Is. 47:8 “Now then, listen, you wanton creature,
lounging in your security and saying to yourself,
`I am, and there is none besides me. I will never
be a widow or suffer the loss of children.’
Is. 47:9 Both of these will overtake you in a
moment, on a single day: loss of children and
widowhood. They will come upon you in full
measure, in spite of your many sorceries and all
your potent spells.
Is. 47:10 You have trusted in your wickedness and
have said, `No-one sees me.’ Your wisdom and
knowledge mislead you when you say to yourself,
`I am, and there is none besides me.’
Is. 47:11 Disaster will come upon you, and you
will not know how to conjure it away. A calamity
will fall upon you that you cannot ward off with
a ransom; a catastrophe you cannot foresee will
suddenly come upon you.
Is. 47:12 “Keep on, then, with your magic spells
and with your many sorceries, which you have
laboured at since childhood. Perhaps you will
succeed, perhaps you will cause terror.
Is. 47:13 All the counsel you have received has
only worn you out! Let your astrologers come
forward, those stargazers who make predictions
month by month, let them save you from what is
coming upon you.
Is. 47:14 Surely they are like stubble; the fire
will burn them up.
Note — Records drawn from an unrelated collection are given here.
Tetragonal Sr2AsBr from first principles

Sr2AsBr was derived from Sr2SbBr (I41/amd) by replacing Sb by As.

Method
We optimised the atoms and lattice with plane-wave HSE06 in VASP, keeping the symmetry. We then ran GLLB-SC (GPAW) on the result. For comparison we relaxed it with r2SCAN (VASP) and the machine-learned potential SevenNet-0.

Computing times, on virtual CPUs of a shared AMD EPYC server
Method | k-points | One run
HSE06 (VASP) | 2×2×2 | not given
r2SCAN (VASP) | 5×5×5 | not given
GLLB-SC (GPAW) | 5×5×5 | 5.5 min on 2 CPUs
r2SCANh (VASP) | 3×3×3 | not given
SevenNet-0 | n/a | under 1 s on 1 CPU
One run is the wall time to compute the 8-atom cell from scratch, at fixed geometry with those k-points, plus any analysis of its bands, orbitals and charges, which differs between methods. Semilocal runs correct the energies, forces and stresses of HSE06 (VASP) for a coarse k-mesh, and a single run's time leaves them out.

The formation energy's elemental references include the Br2 molecule. The HSE06 k-mesh is coarse, which can put its gap about 0.1 eV off.

Properties
Property | Method and value
Band gap (eV) | HSE06 gives 1.91, r2SCAN gives 1.48, GLLB-SC gives 2.91
Formation energy (eV/atom) | HSE06 gives −1.763, r2SCAN gives −1.892, SevenNet-0 gives −1.617
Volume per atom (Å³) | HSE06 gives 32.98, r2SCAN gives 32.78, SevenNet-0 gives 33.06
Bulk modulus (GPa) | HSE06 gives 29, r2SCAN gives 31, SevenNet-0 gives 39
Harmonic-mean electron mass (m_e) | r2SCAN gives 0.393, GLLB-SC gives 0.440
Harmonic-mean hole mass (m_e) | r2SCAN gives 0.64, GLLB-SC gives 0.84

In HSE06 the gap is indirect; the valence edge is mainly As p; the conduction edge is mainly Sr d.

Stability
At 0 K, PBEsol in the program GPAW finds no imaginary vibration at the zone centre.

Structure
The crystal is tetragonal (I41/amd). Its primitive cell in extended XYZ format, in Å:
8
Lattice="-3.1471 3.1471 6.6608 3.1471 -3.1471 6.6608 3.1471 3.1471 -6.6608" pbc="T T T"
Br 0 0 0
Br 0 3.147 3.33
Sr 0 0 9.701
Sr 3.147 0 0.29
Sr 3.147 0 6.371
Sr 0 0 3.62
As 3.147 0 3.33
As 0 0 6.661

Sr has 3 As at 3.04 to 3.16 and 3 Br at 3.16 to 3.62 Å.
AgCuSi (F-43m)

AgCuSi was modelled from AuCuSi (F-43m) by replacing Au by Ag.

The geometry is from r2SCAN (our DFT code, 500 eV cutoff) under symmetry constraints. Values from PBEsol (our DFT code) follow a separate relaxation.

Computing times, on virtual CPUs of a shared AMD EPYC server
Method | k-points | One run
r2SCAN (our DFT code) | 12×12×12 | 21 s on 1 CPU
PBEsol (our DFT code) | 12×12×12 | 15 s on 1 CPU
SCAN+rVV10 (VASP) | 12×12×12 | not given
r2SCAN+D3(BJ) (GPAW) | 12×12×12 | not given
HSE06 (our DFT code) | 10×10×10 | 31 s on 4 CPUs
HISS+SOC (our DFT code) | 10×10×10 | 90 s on 12 CPUs
One run is the wall time to compute the 3-atom cell from scratch, at fixed geometry with those k-points, plus any analysis of its bands, orbitals and charges, which differs between methods.

The plasma energy is the unscreened one, from the bands' slopes on the Fermi surface, which was sampled on a fine grid of its own, and not on the k-mesh. It is not the plasmon's energy, which is shifted by transitions between bands. Among metals that have been measured, Drude fits to optical data mostly come within 10% of such values for simple and noble metals. They are up to about 40% lower for transition metals and their compounds, and lower still for strongly correlated ones. The resistivity is only the part that phonons cause in a perfect, ordered crystal, by the Boltzmann equation with harmonic phonons and no thermal expansion. In tests, half of 74 compounds measured 1.1 to 2 times r2SCAN's value, or 1.2 to 2.1 times PBEsol's, in part from their defects. A quarter measured more, carbides often several times as much, and a few about a third less than was computed.

{"space_group": "F-43m (No. 216)", "abc_angstrom": [5.767, 5.767, 5.767], "angles": [90, 90, 90], "sites": [["Si", "4c", 0.25, 0.25, 0.25], ["Cu", "4a", 0, 0, 0], ["Ag", "4b", 0, 0, 0.5]]}

At 0 K, r2SCAN finds no imaginary vibration in a supercell of 192 atoms. In r2SCAN it is unstable against its elements.

Property | r2SCAN | PBEsol
Formation energy (eV/atom) | 0.242 | 0.168
Volume per atom (Å³) | 15.98 | 15.66
Resistivity from phonons at 300 K (mean over directions), in μΩ cm | 7.00 | 6.64
Drude plasma energy (mean over directions), in eV | 8.79 | 8.74

It has no band gap in r2SCAN. It has none in HSE06 or HISS+SOC either.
Computed properties of VMoSi4 (C2/m)

VMoSi4 was modelled from VWSi4 (C2/m; itself made from WSi2 by substitution) by replacing W by Mo.

The geometry is from r2SCAN (VASP, 500 eV cutoff) under symmetry constraints. Values from PBEsol (VASP) and the machine-learned potential SevenNet-0 follow a separate relaxation.

Computing times, on virtual CPUs of a shared Intel Xeon server
Method | k-points | One run
r2SCAN (VASP) | 13×13×7 | not given
r2SCAN (GPAW) | 13×13×7 | 8 min on 8 CPUs
PBEsol (VASP) | 13×13×7 | not given
SCAN (VASP) | 13×13×7 | not given
SevenNet-0 | n/a | under 1 s on 1 CPU
One run is the wall time to compute the 6-atom cell from scratch, at fixed geometry with those k-points, plus any analysis of its bands, orbitals and charges, which differs between methods.

The density of states is a broadened average over interpolated bands, and can be 20% or more from the value at the Fermi level itself.

Property | r2SCAN | PBEsol | SevenNet-0
Formation energy (eV/atom) | −0.422 | −0.565 | −0.500
Volume per atom (Å³) | 12.99 | 12.92 | 13.26
Bulk modulus (GPa) | n/a | n/a | 201
Density of states at E_F (states/eV per atom) | 0.33 | 0.35 | n/a

It has no band gap in r2SCAN, and the states at the Fermi level are mainly V d and Mo d.

At 0 K, SevenNet-0 finds no imaginary vibration in a supercell of 48 atoms.

The crystal is monoclinic (C2/m). Its primitive cell in JSON:
{"lattice_angstrom": [[-1.584, 4.2033, 0.0026], [1.584, 4.2033, 0.0026], [0.0, -2.3664, -5.8548]], "species": ["Si", "Si", "Si", "Si", "V", "Mo"], "fractional": [[0.6659, 0.6659, 0.8381], [0.3359, 0.3359, 0.6734], [0.6641, 0.6641, 0.3266], [0.3341, 0.3341, 0.1619], [0.0, 0.0, 0.0], [0.0, 0.0, 0.5]]}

Monoclinic TiWSe4 from first principles

TiWSe4 was built from HfTeSe4 (P2/m) by replacing Te by W, then replacing Hf by Ti.

Structure relaxed by r2SCAN+rVV10 in our DFT code. Also run on that structure: the hybrid HSE06 (our DFT code). Relaxed separately: rVV10 (our DFT code).

Computing times, on virtual CPUs of a shared AMD EPYC server
Method | k-points | One run
r2SCAN+rVV10 (our DFT code) | 6×11×6 | 76 s on 1 CPU
rVV10 (our DFT code) | 6×11×6 | 62 s on 1 CPU
revTPSS (VASP) | 6×11×6 | not given
HSE06 (our DFT code) | 5×9×5 | 80 s on 4 CPUs
One run is the wall time to compute the 6-atom cell from scratch, at fixed geometry with those k-points, plus any analysis of its bands, orbitals and charges, which differs between methods.

A machine-learned potential finds that this structure, once disturbed, distorts and gains at least 35 meV per atom. HSE06 tends to make a metal's bands too wide and its moments too large, so a GGA is often nearer to measurement. The density of states is a broadened average over interpolated bands, and can be 20% or more from the value at the Fermi level itself.

The crystal is monoclinic (P2/m). Its primitive cell in fractional coordinates:
a, b, c = 6.241, 3.429, 5.929 Å; α, β, γ = 90°, 89.96°, 90°
Se 0.257 0 0.3333
Se 0.743 0 0.6667
Se 0.255 0.5 0.8337
Se 0.745 0.5 0.1663
W 0 0.5 0.5
Ti 0 0 0

Property | r2SCAN+rVV10 | HSE06 | rVV10
Formation energy (eV/atom) | −0.804 | n/a | −0.639
Volume per atom (Å³) | 21.15 | n/a | 21.80
Bulk modulus (GPa) | 43 | n/a | 44
Density of states at E_F (states/eV per atom) | 0.53 | 0.39 | 0.62
Shear modulus (GPa) | 29 | n/a | 27
Highest phonon at Γ (cm⁻¹) | n/a | n/a | 300

It has no band gap in r2SCAN+rVV10, and the states at the Fermi level are mainly W d, Se p and Ti d. It has none in HSE06 either.

At 0 K, rVV10 finds no imaginary vibration at the zone centre.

Computed properties of NdMoSi (P4/nmm)

NdMoSi was modelled from LaMoSi (P4/nmm; itself made from LaMnSi by substitution) by replacing La by Nd.

We optimised the atoms and lattice with plane-wave PBEsol in VASP, keeping the symmetry. We then ran all-electron PBE (FLEUR) on the result. For comparison we relaxed it with the machine-learned potential SevenNet-0.

Computing times, on virtual CPUs of a shared server
Method | k-points | One run
PBEsol (VASP) | 9×9×5 | not given
PBE (FLEUR) | 9×9×5 | 21 min on 1 CPU
SevenNet-0 | n/a | under 1 s on 1 CPU
One run is the wall time to compute the 6-atom cell from scratch, at fixed geometry with those k-points, plus any analysis of its bands, orbitals and charges, which differs between methods.

A machine-learned potential finds that this structure, once disturbed, distorts and gains at least 9 meV per atom. The density of states is a broadened average over interpolated bands, and can be 20% or more from the value at the Fermi level itself. PBEsol: Without U the 4f levels lie too near the Fermi level. PBE: The open 4f shell is treated as ordinary bands, which puts it at or too near the Fermi level, so gaps aren't realistic. Bulk NdMoSi was computed with parallel spins. At its relaxed geometry under PBEsol, one antiparallel start ends about 100 meV per magnetic atom higher, and no other order was tried.

Property | PBEsol | SevenNet-0 | PBE
Formation energy (eV/atom) | −0.468 | −0.558 | n/a
Spin moment per atom (μB) | 1.28 | n/a | 1.29
Volume per atom (Å³) | 19.68 | 21.75 | n/a
Bulk modulus (GPa) | n/a | 58 | n/a
Density of states at E_F (states/eV per atom) | 2.06 | n/a | 4.39

It has no band gap in PBEsol, and the states at the Fermi level are mainly Nd f.

At 0 K, SevenNet-0 finds no imaginary vibration in a supercell of 24 atoms.

The crystal is tetragonal (P4/nmm). Its primitive cell in fractional coordinates:
a, b, c = 3.859, 3.859, 7.931 Å; α, β, γ = 90°, 90°, 90°
Si 0 0.5 0.219
Si 0.5 0 0.781
Mo 0 0 0
Mo 0.5 0.5 0
Nd 0 0.5 0.6379
Nd 0.5 0 0.3621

They cannot even save
themselves from the power of the flame. Here are
no coals to warm anyone; here is no fire to sit
by.
Is. 47:15 That is all they can do for you — these
you have laboured with and trafficked with since
childhood. Each of them goes on in his error;
there is not one that can save you.
Yet another vivid prophectic description of the
destiny of the kingdom of man, out of the book of
Isaiah. In the literal sense, this passage saw
its fulfillment in the defeat of the ancient
kingdom of Babylon, but in the symbolic sense the
fufillment is yet to come as it is described in
the apocalyptic sense in the Revelation. There
is more in store for the kingdom of man --
'...there is not one that can save you.'
Daniel 5
Da. 5:1 King Belshazzar gave a great banquet for
a thousand of his nobles and drank wine with
them.
Da. 5:2 While Belshazzar was drinking his wine,
he gave orders to bring in the gold and silver
goblets that Nebuchadnezzar his father [Or
ancestor; or predecessor; had taken from the
temple in Jerusalem, so that the king and his
nobles, his wives and his concubines might drink
from them.
Da. 5:3 So they brought in the gold goblets that
had been taken from the temple of God in
Jerusalem, and the king and his nobles, his wives
and his concubines drank from them.
Da. 5:4 As they drank the wine, they praised the
gods of gold and silver, of bronze, iron, wood
and stone.
Da. 5:5 Suddenly the fingers of a human hand
appeared and wrote on the plaster of the wall,
near the lampstand in the royal palace. The king
watched the hand as it wrote.
Da. 5:6 His face turned pale and he was so
frightened that his knees knocked together and
his legs gave way.
Da. 5:7 The king called out for the enchanters,
astrologers [Or Chaldeans; also in verse 11] and
diviners to be brought and said to these wise men
of Babylon, “Whoever reads this writing and tells
me what it means will be clothed in purple and
have a gold chain placed around his neck, and he
will be made the third highest ruler in the
kingdom.”
Da. 5:8 Then all the king’s wise men came in, but
they could not read the writing or tell the king
what it meant.
Da. 5:9 So King Belshazzar became even more
terrified and his face grew more pale. His nobles
were baffled.
It's this passage from the book of Daniel that
describes the scene in the palace of Belshazzar
that was the scene of the literal fufillment of
the Isaiah prophecy. Isaiah began to write in
about 740 B.C., in the days of Uzziah, as it says
in the first verse of the book of Isaiah. There
was an interval of some 200 years. It's believed
that the Persians took Babylon from Belshazzar in
539 B.C. And it is recorded that it happened
just as it says in verse 9 from the passage in
Isaiah 47, in a single day. Technically, this
passage from Daniel records the final scene in
the history of the Babylonian Empire. But
symbolically, the kingdom of man just changed
hands from Babylon to Medo-Persia. There are
other aspects of this passage from Isaiah, but
the accuracy of the prediction of Babylon's
defeat is unique.
It's not the unexpected events are uncommon over
the course of history, it's that they are
unpredictable. Yet, Isaiah was able to see
events coming, but not able to give an exact
date. It's not much different in modern times.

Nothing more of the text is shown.